Source: https://datatracker.ietf.org/doc/html/rfc3533#section-4

Our approach at the time was to try and stick with the official libogg API as much as possible so, looking at the available options, it felt like the only way out was, when trying to close a stream with no more data, to submit one last eos packet with zero data:

  op.bytes = 0;
  op.packet = NULL;
  op.b_o_s = 0;
  op.e_o_s = 1;
  op.packetno = handler->packetno;
  op.granulepos = handler->granulepos;

  if (ogg_stream_packetin(os, &op) != 0)
    caml_raise_constant(*caml_named_value("ogg_exn_internal_error"));

This way the muxer would issue one last eos page with this empty packet and the stream would close. We also expected that a packet with no data would clearly indicate the end of the stream to any decoder, much like empty data signifies end of file when reading a unix socket.

Fast forward

The problem with different implementations is that specs always have gray areas and, when one implementation becomes prominent, it becomes the de-facto implementation for unclear, dark corner of a specification.

So, fast forward 16 years, two things happened:

The FFmpeg library became the de-facto reference implementation for many media situations and their implementation of ogg demuxing considers an empty packet as invalid data.
The opus spec started using empty packets for packet loss control. This is not yet supported by FFMpeg but clearly invalidates our initial assumption.

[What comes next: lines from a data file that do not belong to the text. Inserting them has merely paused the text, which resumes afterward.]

# Simulated properties of Sr3Y13Al4, polymorph F1

Sr3Y13Al4 is treated as an alloy, with no charges. A structure search gave the polymorphs and their orderings their names. “The learned potential” is the interatomic potential of that search. PET-MAD and PET-OMat are open learned potentials, and are named wherever they're used. Our DFT code, like VASP, is a plane-wave DFT code. These logs supplement a report on the compound, whose other calculations supply the inputs that aren't derived here.

F1-1, one ordering of polymorph F1, as relaxed in r²SCAN+rVV10 with no U, in fractional coordinates:
C2/m; a 12.528, b 3.824, c 26.657, α 90.0, β 96.0, γ 90.0
Sr 4i 0.779 0.000 0.075
Sr 2b 0.000 0.500 0.000
Y 4i 0.941 0.500 0.628
Y 2d 0.000 0.500 0.500
Y 4i 0.777 0.000 0.551
Y 4i 0.782 0.500 0.322
Y 4i 0.503 0.500 0.270
Y 4i 0.565 0.500 0.148
Y 4i 0.840 0.500 0.193
Al 4i 0.609 0.500 0.589
Al 4i 0.674 0.000 0.234
Sr has 12 neighbours at 3.70–4.41 Å; Y has 11 to 14 neighbours at 3.09–3.96 Å; Al has 8 neighbours at 3.09–3.24 Å.

F1-6, an ordering of polymorph F1, as relaxed in r²SCAN+rVV10 with no U, in fractional coordinates:
P1; a 8.481, b 8.484, c 26.775, α 85.6, β 85.4, γ 83.9
Sr 0.277 0.603 0.639
Sr 0.239 0.222 0.564
Sr 0.818 0.159 0.491
Sr 0.105 0.441 0.425
Sr 0.938 0.943 0.638
Sr 0.874 0.541 0.566
Sr 0.505 0.503 0.486
Sr 0.555 0.890 0.562
Sr 0.158 0.837 0.487
Y 0.891 0.226 0.130
Y 0.833 0.166 0.002
Y 0.223 0.222 0.053
Y 0.109 0.443 0.952
Y 0.053 0.383 0.825
Y 0.440 0.443 0.874
Y 0.334 0.667 0.771
Y 0.998 0.335 0.694
Y 0.063 0.059 0.354
Y 0.337 0.334 0.311
Y 0.000 0.001 0.231
Y 0.280 0.283 0.181
Y 0.556 0.563 0.130
Y 0.499 0.500 0.002
Y 0.888 0.557 0.053
Y 0.777 0.775 0.951
Y 0.717 0.718 0.825
Y 0.109 0.774 0.873
Y 0.004 0.999 0.771
Y 0.671 0.663 0.694
Y 0.722 0.400 0.354
Y 0.765 0.790 0.417
Y 0.999 0.673 0.311
Y 0.665 0.336 0.231
Y 0.948 0.615 0.181
Y 0.228 0.891 0.130
Y 0.166 0.833 0.002
Y 0.558 0.892 0.052
Y 0.443 0.111 0.951
Y 0.384 0.049 0.825
Y 0.776 0.106 0.873
Y 0.667 0.333 0.772
Y 0.604 0.268 0.651
Y 0.342 0.005 0.693
Y 0.404 0.742 0.354
Y 0.451 0.101 0.418
Y 0.670 0.008 0.310
Y 0.331 0.667 0.234
Y 0.612 0.948 0.180
Al 0.222 0.557 0.091
Al 0.108 0.108 0.913
Al 0.326 0.327 0.739
Al 0.004 0.340 0.268
Al 0.892 0.891 0.091
Al 0.774 0.440 0.913
Al 0.992 0.658 0.740
Al 0.672 0.675 0.266
Al 0.557 0.227 0.091
Al 0.442 0.776 0.914
Al 0.663 0.991 0.740
Al 0.339 0.008 0.266
Sr has 11 or 12 neighbours at 3.45–4.48 Å (uncounted ones from 4.43); Y has 10 to 14 neighbours at 3.07–4.16 Å (uncounted ones from 3.99); Al has 8 neighbours at 3.07–3.53 Å.

A calculation below may use another cell or other axes, or relax the structure again.

## Charges and bonding of Sr3Y13Al4 in polymorph F1

Values are weighted means over 2 orderings of this polymorph, ordering F1-1 (C2/m) (95%) and ordering F1-6 (P1) (5%), which together stand for 100% of its weight at 300 K. Each one's share includes the orderings that it stands for, which have no DFT of their own.

Bader's analysis divides space at the surfaces across which the electron density has no gradient, so that each nucleus has a basin. The basins were found in the density of all electrons, rebuilt from the projector-augmented waves, with the weights of Yu and Trinkle in critic2. The smooth valence density was then added up in them, since a grid can't resolve the cusps at the nuclei.

### Ordering F1-1 (C2/m)

The cell has 20 atoms, and these vectors in Å, which fix the axes x, y and z and all fractional coordinates: a₁ = (0.0000, -3.8238, 0.0000); a₂ = (-6.2639, 1.9119, 0.0096); a₃ = (2.7547, 0.0000, -26.5143). The density is that of r²SCAN+rVV10 in VASP at 600 eV, on a 9×6×2 mesh of k-points, and is tabulated on a grid of 64×120×450 points.

```
       N       E                     dE             d eps       ncg     rms          rms(c)
DAV:   1    -0.143567038418E+04   -0.14357E+04   -0.83317E+03 20560   0.186E+02    0.202E+02
DAV:   2    -0.584099949539E+04   -0.44053E+04   -0.10843E+05 21168   0.440E+02    0.673E+02
DAV:   3    -0.301032445314E+04    0.28307E+04   -0.63920E+03 16344   0.248E+02    0.726E+02
DAV:   4    -0.244815015874E+04    0.56217E+03   -0.96216E+02 19760   0.719E+01    0.527E+02
DAV:   5    -0.560953462729E+03    0.18872E+04   -0.32790E+03 18952   0.766E+01    0.337E+02
DAV:   6    -0.340892671741E+03    0.22006E+03   -0.73233E+03 17576   0.102E+02    0.337E+02
DAV:   7    -0.387189227212E+03   -0.46297E+02   -0.15943E+03 16328   0.770E+01    0.143E+02
DAV:   8    -0.386013870538E+03    0.11754E+01   -0.21358E+02 16448   0.252E+01    0.126E+02
DAV:   9    -0.379438323079E+03    0.65755E+01   -0.71338E+01 17392   0.129E+01    0.119E+02
DAV:  10    -0.376267464530E+03    0.31709E+01   -0.12528E+01 15864   0.621E+00    0.107E+02
DAV:  11    -0.372655721689E+03    0.36117E+01   -0.42915E+00 17000   0.312E+00    0.986E+01
DAV:  12    -0.367406358501E+03    0.52494E+01   -0.11380E+01 16056   0.522E+00    0.834E+01
DAV:  13    -0.360725003841E+03    0.66814E+01   -0.93486E+00 15776   0.724E+00    0.602E+01
DAV:  14    -0.358907893395E+03    0.18171E+01   -0.11819E+01 16256   0.677E+00    0.458E+01
DAV:  15    -0.357292508410E+03    0.16154E+01   -0.33503E+00 15824   0.286E+00    0.417E+01
DAV:  16    -0.355213607537E+03    0.20789E+01   -0.84714E-01 15344   0.184E+00    0.391E+01
DAV:  17    -0.350522926388E+03    0.46907E+01   -0.91501E+00 15504   0.445E+00    0.267E+01
DAV:  18    -0.349989537156E+03    0.53339E+00   -0.28358E+00 15528   0.427E+00    0.233E+01
DAV:  19    -0.350858283000E+03   -0.86875E+00   -0.28397E+00 15912   0.340E+00    0.289E+01
DAV:  20    -0.351049263990E+03   -0.19098E+00   -0.63804E-01 15544   0.158E+00    0.290E+01
DAV:  21    -0.349504234334E+03    0.15450E+01   -0.34381E+00 14904   0.312E+00    0.209E+01
DAV:  22    -0.349095140857E+03    0.40909E+00   -0.23351E+00 15560   0.342E+00    0.134E+01
DAV:  23    -0.349118605482E+03   -0.23465E-01   -0.37104E-01 15824   0.145E+00    0.125E+01
DAV:  24    -0.349127177938E+03   -0.85725E-02   -0.29285E-01 16784   0.112E+00    0.137E+01
DAV:  25    -0.349271940509E+03   -0.14476E+00   -0.39273E-01 15112   0.164E+00    0.177E+01
DAV:  26    -0.349252291690E+03    0.19649E-01   -0.54957E-02 14792   0.706E-01    0.177E+01
DAV:  27    -0.349149124739E+03    0.10317E+00   -0.17277E-01 15272   0.108E+00    0.158E+01
DAV:  28    -0.349105936975E+03    0.43188E-01   -0.18455E-01 14752   0.110E+00    0.134E+01
DAV:  29    -0.349097302192E+03    0.86348E-02   -0.59631E-02 15712   0.682E-01    0.130E+01
DAV:  30    -0.349099458090E+03   -0.21559E-02   -0.12013E-02 16168   0.263E-01    0.126E+01
DAV:  31    -0.349104145500E+03   -0.46874E-02   -0.10365E-02 15848   0.255E-01    0.118E+01
DAV:  32    -0.349072007941E+03    0.32138E-01   -0.21547E-02 14752   0.439E-01    0.121E+01
DAV:  33    -0.349045147117E+03    0.26861E-01   -0.84628E-02 16464   0.558E-01    0.120E+01
DAV:  34    -0.349050292923E+03   -0.51458E-02   -0.13280E-02 15520   0.387E-01    0.122E+01
DAV:  35    -0.349049962414E+03    0.33051E-03   -0.28263E-03 15440   0.129E-01    0.125E+01
DAV:  36    -0.349051885054E+03   -0.19226E-02   -0.15135E-02 16520   0.319E-01    0.116E+01
DAV:  37    -0.349031210819E+03    0.20674E-01   -0.23495E-02 14640   0.515E-01    0.963E+00
DAV:  38    -0.349020478922E+03    0.10732E-01   -0.31454E-02 15640   0.551E-01    0.867E+00
DAV:  39    -0.349020482413E+03   -0.34914E-05   -0.44236E-03 15784   0.164E-01    0.862E+00
DAV:  40    -0.349013439076E+03    0.70433E-02   -0.19707E-03 15176   0.152E-01    0.799E+00
DAV:  41    -0.349003564322E+03    0.98748E-02   -0.77497E-03 15648   0.306E-01    0.703E+00
DAV:  42    -0.348993838101E+03    0.97262E-02   -0.23024E-02 14984   0.492E-01    0.451E+00
DAV:  43    -0.348992743142E+03    0.10950E-02   -0.81808E-03 15624   0.262E-01    0.410E+00
DAV:  44    -0.348993233941E+03   -0.49080E-03   -0.81514E-04 15712   0.625E-02    0.397E+00
DAV:  45    -0.348990956947E+03    0.22770E-02   -0.17746E-03 15712   0.127E-01    0.353E+00
DAV:  46    -0.348989946712E+03    0.10102E-02   -0.38287E-03 15792   0.227E-01    0.215E+00
DAV:  47    -0.348987950372E+03    0.19963E-02   -0.19744E-02 16080   0.313E-01    0.855E-01
DAV:  48    -0.348987848823E+03    0.10155E-03   -0.24099E-03 15208   0.132E-01    0.640E-01
DAV:  49    -0.348987742851E+03    0.10597E-03   -0.26427E-04 15728   0.465E-02    0.515E-01
DAV:  50    -0.348987586048E+03    0.15680E-03   -0.31025E-04 15848   0.679E-02    0.321E-01
DAV:  51    -0.348987545280E+03    0.40768E-04   -0.19182E-04 15840   0.431E-02    0.210E-01
DAV:  52    -0.348987552639E+03   -0.73594E-05   -0.40981E-04 14528   0.723E-02    0.292E-01
DAV:  53    -0.348987544729E+03    0.79103E-05   -0.10650E-04 15256   0.305E-02    0.250E-01
DAV:  54    -0.348987518146E+03    0.26583E-04   -0.22944E-05 10720   0.187E-02    0.193E-01
DAV:  55    -0.348987490355E+03    0.27791E-04   -0.52260E-05 13808   0.281E-02    0.980E-02
DAV:  56    -0.348987485726E+03    0.46286E-05   -0.21017E-05 11584   0.144E-02
   1 F= -.34898749E+03 E0= -.34893328E+03  d E =-.108405E+00
```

This means that, while we weren’t watching, all of a sudden most the rest of the internet started to use a different ogg bitstream implementation that wasn’t compatible with our last eos packet with empty data.

The problem was also particularly hard to identify because the ogg bistream convention for marking begining and end of logical tracks within a bitstream is pretty bad. Essentially, a chained ogg bitstream is pretty much like the straight contatenation of ogg files (see doc above again). This is a bad spec because:

It is pretty reasonable in a lot of situations to treat opened file descriptors and network sockets the same way as they share the same API for reading. Thus, most decoders will naively think that decoding ends at the end of a chained track in an ogg stream because it is exactly the same as the end of file.
This does not account for e.g. streams with multiple audio tracks. For instance, if a file contains a french audio track and an english audio track, how are we supposed to match those tracks in the next logical bitstream? Typically, FFmpeg decided to not support this use-case.

Mainly because of #1, we probably discarded a bunch of reports claiming that a decoder was stopping at the end of a track as a bad case of ogg chained bitstream decoding while it could also have been because our bitstreams were not compliant.. 🤯

Problem solved

Once this was identified, a quick fix was pushed in savonet/liquidsoap#3062. The solution was to do what we should have done in the first place: follow the spec and submit a final, empty ogg page.

However, because libogg does not provide any API to do so, we had to dabble into the internals of ogg pages and also the libogg code to make it work. In fact, we are still using the empty packet trick but, this time, we also remove the resulting data from the newly generated ogg page:

  ogg_packet op;
  op.packet = (unsigned char *)NULL;
  op.bytes = 0;
  op.b_o_s = 0;
  op.e_o_s = 1;
  op.granulepos = os->granulepos + 1;
  op.packetno = os->packetno + 1;
  ogg_stream_packetin(os, &op);

  if (!ogg_stream_pageout(os, &page))
    caml_raise_constant(*caml_named_value("ogg_exn_bad_data"));

  page.header[26] = 0;
  page.header_len = 27;
  page.body = NULL;
  page.body_len = 0;

  ogg_page_checksum_set(&page);

This solution is now implemented in the main branch as well as the current rolling-release-v2.2.x branch and builds. The fix will be released with the v2.2.0 release.

This fix impacts any user that encodes in any ogg format appart from ogg/vorbis. If you’re one of them, feel to go ahead and checkout the latest rolling-release-v2.2.x build right now or, if you want to play it safer, switch to v2.2.0 once it is finally released.